### Exercise text
[Rd] R 3.5.3 and 3.6.0 alpha Windows bug: UTF-8 characters in code are simplified to wrong ones

Duncan Murdoch murdoch@dunc@n @end|ng |rom gm@||@com
Wed Apr 10 17:45:27 CEST 2019


On 10/04/2019 10:29 a.m., Yihui Xie wrote:
> Since it is "technically easy" to disable the best fit conversion and
> the best fit is rarely good, how about providing an option for
> code/package authors to disable it? I'm asking because this is one of
> the most painful issues in packages that may need to source() code
> containing UTF-8 characters that are not representable in the Windows
> native encoding. Examples include knitr/rmarkdown and shiny. Basically
> users won't be able to knit documents or run Shiny apps correctly when
> the code contains characters that cannot be represented in the native
> encoding.

Wouldn't things be worse with it disabled than currently?  I'd expect 
the line containing the "ř" to end up as NA instead of converting to "r".

Of course, it would be best to be able to declare source files as UTF-8 
and avoid any conversion at all, but as Tomas said, that's a lot harder.

Duncan Murdoch

> 
> Regards,
> Yihui
> --
> https://yihui.name
> 
> On Wed, Apr 10, 2019 at 6:36 AM Tomas Kalibera <tomas.kalibera using gmail.com> wrote:
>>
>> On 4/10/19 1:14 PM, Jeroen Ooms wrote:
>>> On Wed, Apr 10, 2019 at 12:19 PM Tomáš Bořil <borilt using gmail.com> wrote:
>>>> Minimalistic example:
>>>> Let's type "ř" (LATIN SMALL LETTER R WITH CARON) in RGui console:
>>>>> "ř"
>>>> [1] "r"
>>>>
>>>> Although the script is in UTF-8, the characters are replaced by
>>>> "simplified" substitutes uncontrollably (depending on OS locale). The
>>>> same goes with simply entering the code statements in R Console.
>>>>
>>>> The problem does not occur on OS with UTF-8 locale (Mac OS, Linux...)
>>> I think this is a "feature" of win_iconv that is bundled with base R
>>> on Windows (./src/extra/win_iconv). The character from your example is
>>> not part of the latin1 (iso-8859-1) set, however, win-iconv seems to
>>> do so anyway:
>>>
>>>> x <- "\U00159"
>>>> print(x)
>>> [1] "ř"
>>>> iconv(x, 'UTF-8', 'iso-8859-1')
>>> [1] "r"
>>>
>>> On MacOS, iconv tells us this character cannot be represented as latin1:
>>>
>>>> x <- "\U00159"
>>>> print(x)
>>> [1] "ř"
>>>> iconv(x, 'UTF-8', 'iso-8859-1')

### About this exercise
Check each statement against the email thread about UTF-8 characters in R on Windows, answering yes if it agrees and no if it doesn't, and quote the exact words that decide it.
1. The problem also happens on Mac OS and Linux with a UTF-8 locale.
2. Shiny is one of the examples given of packages that may need to source() code with UTF-8 characters that the Windows native encoding can't represent.
3. The character "ř" belongs to the latin1 set.

### Extracted material

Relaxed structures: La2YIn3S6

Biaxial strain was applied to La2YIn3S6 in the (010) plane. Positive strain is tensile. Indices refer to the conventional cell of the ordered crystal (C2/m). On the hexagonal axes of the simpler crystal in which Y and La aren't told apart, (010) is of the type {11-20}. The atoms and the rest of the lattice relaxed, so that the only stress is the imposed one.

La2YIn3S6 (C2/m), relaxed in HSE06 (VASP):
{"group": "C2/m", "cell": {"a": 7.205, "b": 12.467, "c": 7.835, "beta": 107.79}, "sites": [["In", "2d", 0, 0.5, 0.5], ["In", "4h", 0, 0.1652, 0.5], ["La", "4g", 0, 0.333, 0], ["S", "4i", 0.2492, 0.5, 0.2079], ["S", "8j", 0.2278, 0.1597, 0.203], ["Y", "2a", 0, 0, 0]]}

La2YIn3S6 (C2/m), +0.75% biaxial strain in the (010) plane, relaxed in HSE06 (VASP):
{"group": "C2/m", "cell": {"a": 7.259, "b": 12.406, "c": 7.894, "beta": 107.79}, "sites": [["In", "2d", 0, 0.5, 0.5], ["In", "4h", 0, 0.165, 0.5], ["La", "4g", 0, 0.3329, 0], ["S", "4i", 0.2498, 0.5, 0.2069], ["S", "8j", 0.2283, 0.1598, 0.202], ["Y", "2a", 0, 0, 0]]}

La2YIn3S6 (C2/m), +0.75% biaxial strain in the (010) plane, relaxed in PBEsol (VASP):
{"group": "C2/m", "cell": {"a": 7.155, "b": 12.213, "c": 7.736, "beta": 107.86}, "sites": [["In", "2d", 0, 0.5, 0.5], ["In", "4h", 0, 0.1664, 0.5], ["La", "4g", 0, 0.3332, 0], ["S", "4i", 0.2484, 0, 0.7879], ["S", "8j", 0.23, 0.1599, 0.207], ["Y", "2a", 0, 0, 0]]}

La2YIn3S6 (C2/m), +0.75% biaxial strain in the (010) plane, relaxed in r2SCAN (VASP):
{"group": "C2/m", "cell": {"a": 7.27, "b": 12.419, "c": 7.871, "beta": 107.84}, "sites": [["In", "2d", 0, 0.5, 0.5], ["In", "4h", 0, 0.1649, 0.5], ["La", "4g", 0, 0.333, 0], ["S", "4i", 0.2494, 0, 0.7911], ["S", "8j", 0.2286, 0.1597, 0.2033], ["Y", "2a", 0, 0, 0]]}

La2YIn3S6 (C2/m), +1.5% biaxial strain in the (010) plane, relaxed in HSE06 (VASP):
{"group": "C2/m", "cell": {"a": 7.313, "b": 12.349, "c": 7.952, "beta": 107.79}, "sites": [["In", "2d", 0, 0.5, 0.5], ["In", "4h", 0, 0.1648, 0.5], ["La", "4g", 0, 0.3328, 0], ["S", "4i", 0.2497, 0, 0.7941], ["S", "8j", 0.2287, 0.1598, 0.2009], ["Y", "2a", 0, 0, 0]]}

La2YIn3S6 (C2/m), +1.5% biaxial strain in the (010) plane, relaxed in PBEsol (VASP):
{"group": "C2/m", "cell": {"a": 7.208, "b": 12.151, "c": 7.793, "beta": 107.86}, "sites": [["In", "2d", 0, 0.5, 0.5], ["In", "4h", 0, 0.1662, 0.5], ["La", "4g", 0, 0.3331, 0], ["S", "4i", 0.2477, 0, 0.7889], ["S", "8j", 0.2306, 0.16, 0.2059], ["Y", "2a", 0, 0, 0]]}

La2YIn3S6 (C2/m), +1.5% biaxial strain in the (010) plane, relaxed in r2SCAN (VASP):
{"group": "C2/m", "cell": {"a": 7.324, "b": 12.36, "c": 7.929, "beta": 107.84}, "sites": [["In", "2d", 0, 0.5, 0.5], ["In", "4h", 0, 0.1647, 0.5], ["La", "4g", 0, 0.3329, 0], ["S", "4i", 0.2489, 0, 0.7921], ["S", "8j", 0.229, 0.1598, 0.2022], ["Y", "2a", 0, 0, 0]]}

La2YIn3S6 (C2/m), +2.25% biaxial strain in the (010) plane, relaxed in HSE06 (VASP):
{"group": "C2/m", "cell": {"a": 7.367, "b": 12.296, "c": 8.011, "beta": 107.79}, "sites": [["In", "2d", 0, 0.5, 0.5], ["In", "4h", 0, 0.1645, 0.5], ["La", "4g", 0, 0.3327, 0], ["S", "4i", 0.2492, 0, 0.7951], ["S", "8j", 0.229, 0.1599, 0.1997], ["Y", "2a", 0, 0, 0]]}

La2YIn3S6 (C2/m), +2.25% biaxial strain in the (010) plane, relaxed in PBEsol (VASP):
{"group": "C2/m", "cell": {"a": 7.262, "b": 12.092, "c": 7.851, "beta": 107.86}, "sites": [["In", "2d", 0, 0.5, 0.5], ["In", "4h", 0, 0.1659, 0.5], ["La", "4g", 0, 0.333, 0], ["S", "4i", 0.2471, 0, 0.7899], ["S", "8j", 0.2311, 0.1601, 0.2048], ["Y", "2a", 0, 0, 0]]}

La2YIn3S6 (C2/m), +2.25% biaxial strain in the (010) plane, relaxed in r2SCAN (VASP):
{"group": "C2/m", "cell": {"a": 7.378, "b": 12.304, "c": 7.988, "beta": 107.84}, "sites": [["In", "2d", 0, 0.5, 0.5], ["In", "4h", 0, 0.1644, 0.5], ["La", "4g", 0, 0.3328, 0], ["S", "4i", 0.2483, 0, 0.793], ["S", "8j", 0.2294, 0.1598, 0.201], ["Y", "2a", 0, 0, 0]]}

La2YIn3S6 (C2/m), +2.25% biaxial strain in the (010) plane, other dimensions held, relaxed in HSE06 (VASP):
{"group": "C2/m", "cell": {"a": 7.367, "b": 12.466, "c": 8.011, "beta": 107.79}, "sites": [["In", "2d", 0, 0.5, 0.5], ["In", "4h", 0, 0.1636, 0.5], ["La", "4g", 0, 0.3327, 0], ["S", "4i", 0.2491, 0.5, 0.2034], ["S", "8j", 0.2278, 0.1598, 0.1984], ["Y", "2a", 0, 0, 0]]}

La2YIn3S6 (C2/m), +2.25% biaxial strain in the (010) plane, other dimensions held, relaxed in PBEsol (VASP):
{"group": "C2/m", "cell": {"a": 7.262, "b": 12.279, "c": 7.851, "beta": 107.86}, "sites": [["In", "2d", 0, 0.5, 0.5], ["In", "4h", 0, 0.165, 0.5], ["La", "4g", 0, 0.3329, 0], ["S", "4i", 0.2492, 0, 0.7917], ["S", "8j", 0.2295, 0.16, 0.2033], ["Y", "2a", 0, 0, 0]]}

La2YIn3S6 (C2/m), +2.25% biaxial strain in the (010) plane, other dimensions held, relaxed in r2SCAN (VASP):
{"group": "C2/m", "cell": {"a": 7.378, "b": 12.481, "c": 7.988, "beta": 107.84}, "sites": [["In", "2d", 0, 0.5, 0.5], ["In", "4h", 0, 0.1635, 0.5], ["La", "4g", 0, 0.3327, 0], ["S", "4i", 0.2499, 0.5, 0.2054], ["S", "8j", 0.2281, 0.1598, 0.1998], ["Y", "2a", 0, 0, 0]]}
==
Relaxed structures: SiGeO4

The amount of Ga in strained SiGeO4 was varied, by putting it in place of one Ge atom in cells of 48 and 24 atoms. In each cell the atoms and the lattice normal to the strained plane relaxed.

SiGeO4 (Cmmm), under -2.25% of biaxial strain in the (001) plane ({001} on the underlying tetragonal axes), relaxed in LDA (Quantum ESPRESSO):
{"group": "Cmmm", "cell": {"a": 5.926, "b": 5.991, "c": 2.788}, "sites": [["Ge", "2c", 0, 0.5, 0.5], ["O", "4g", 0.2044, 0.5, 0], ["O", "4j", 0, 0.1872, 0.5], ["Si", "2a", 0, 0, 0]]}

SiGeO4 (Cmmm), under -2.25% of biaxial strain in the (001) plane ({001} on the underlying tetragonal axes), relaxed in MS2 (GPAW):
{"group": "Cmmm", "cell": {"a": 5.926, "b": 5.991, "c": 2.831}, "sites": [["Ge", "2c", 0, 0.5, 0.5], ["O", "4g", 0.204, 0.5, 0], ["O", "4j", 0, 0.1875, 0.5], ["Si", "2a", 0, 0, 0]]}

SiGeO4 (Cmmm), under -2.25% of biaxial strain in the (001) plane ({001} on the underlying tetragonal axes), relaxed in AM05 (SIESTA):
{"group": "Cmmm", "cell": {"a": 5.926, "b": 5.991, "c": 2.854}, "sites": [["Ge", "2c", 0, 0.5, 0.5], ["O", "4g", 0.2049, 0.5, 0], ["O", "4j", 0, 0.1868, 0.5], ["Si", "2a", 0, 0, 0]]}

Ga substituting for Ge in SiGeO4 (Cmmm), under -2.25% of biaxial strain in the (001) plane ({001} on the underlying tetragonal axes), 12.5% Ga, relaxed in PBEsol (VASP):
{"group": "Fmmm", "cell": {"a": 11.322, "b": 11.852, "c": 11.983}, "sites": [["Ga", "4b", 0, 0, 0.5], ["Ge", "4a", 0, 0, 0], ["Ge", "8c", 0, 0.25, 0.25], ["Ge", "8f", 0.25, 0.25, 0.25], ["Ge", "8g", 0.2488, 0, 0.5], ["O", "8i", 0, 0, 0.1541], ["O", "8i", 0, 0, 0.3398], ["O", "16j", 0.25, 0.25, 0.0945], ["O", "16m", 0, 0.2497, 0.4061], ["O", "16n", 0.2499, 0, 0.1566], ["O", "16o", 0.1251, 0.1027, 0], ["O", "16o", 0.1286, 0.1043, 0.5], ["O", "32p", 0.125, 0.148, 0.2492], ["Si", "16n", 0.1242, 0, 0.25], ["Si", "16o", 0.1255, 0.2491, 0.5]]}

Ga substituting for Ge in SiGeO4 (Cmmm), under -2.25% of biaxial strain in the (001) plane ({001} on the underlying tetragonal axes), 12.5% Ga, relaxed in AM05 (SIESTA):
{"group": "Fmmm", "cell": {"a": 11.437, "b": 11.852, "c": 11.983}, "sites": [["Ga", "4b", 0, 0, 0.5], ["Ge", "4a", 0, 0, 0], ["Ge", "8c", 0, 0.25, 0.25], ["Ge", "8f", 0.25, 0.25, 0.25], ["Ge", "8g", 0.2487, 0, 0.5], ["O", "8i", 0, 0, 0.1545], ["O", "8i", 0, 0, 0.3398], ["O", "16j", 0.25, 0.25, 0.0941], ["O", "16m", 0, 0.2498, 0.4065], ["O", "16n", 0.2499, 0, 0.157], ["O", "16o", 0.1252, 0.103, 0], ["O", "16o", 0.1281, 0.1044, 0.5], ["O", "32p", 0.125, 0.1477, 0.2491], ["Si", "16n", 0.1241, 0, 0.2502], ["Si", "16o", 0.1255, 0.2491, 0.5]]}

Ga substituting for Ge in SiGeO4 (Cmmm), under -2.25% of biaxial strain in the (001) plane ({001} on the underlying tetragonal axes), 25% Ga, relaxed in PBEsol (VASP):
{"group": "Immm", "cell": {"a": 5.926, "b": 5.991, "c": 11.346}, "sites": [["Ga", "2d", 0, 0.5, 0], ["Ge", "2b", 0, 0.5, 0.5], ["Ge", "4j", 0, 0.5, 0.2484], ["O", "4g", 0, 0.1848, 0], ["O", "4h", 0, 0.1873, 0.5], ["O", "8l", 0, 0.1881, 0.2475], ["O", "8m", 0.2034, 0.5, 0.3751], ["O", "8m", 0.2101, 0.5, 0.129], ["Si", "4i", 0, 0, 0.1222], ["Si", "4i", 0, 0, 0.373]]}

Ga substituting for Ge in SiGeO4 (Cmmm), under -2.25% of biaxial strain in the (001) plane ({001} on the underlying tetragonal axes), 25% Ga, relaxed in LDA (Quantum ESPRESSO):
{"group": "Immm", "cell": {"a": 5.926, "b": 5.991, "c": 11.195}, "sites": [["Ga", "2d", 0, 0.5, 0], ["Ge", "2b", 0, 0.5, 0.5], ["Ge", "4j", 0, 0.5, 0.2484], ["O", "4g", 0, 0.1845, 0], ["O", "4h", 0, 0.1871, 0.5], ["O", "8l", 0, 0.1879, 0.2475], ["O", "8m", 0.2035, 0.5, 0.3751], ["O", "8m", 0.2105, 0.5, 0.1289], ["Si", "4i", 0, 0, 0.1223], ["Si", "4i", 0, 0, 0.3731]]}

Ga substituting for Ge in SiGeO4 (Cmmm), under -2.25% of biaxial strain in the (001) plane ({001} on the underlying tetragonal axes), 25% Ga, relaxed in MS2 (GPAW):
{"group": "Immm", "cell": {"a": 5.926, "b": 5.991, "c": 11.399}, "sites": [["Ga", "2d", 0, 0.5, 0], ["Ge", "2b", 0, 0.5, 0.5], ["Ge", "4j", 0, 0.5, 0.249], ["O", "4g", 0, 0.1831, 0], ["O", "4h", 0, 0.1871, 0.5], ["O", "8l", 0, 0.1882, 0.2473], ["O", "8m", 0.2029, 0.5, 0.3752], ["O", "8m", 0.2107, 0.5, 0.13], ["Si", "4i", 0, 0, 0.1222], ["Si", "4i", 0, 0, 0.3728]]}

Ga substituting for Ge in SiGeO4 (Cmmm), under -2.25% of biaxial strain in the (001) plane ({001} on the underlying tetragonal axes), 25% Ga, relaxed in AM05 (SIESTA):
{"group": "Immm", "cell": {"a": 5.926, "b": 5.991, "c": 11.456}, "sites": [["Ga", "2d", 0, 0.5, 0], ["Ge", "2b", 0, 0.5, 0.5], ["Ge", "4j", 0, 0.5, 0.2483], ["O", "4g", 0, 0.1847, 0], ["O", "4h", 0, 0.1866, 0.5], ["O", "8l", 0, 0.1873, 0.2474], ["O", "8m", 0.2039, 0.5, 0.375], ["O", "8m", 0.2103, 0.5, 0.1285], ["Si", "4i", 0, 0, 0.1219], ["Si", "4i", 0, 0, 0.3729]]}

### Task answer
1. No: "The problem does not occur on OS with UTF-8 locale (Mac OS, Linux...)"
2. Yes: "Examples include knitr/rmarkdown and shiny."
3. No: "this character cannot be represented as latin1"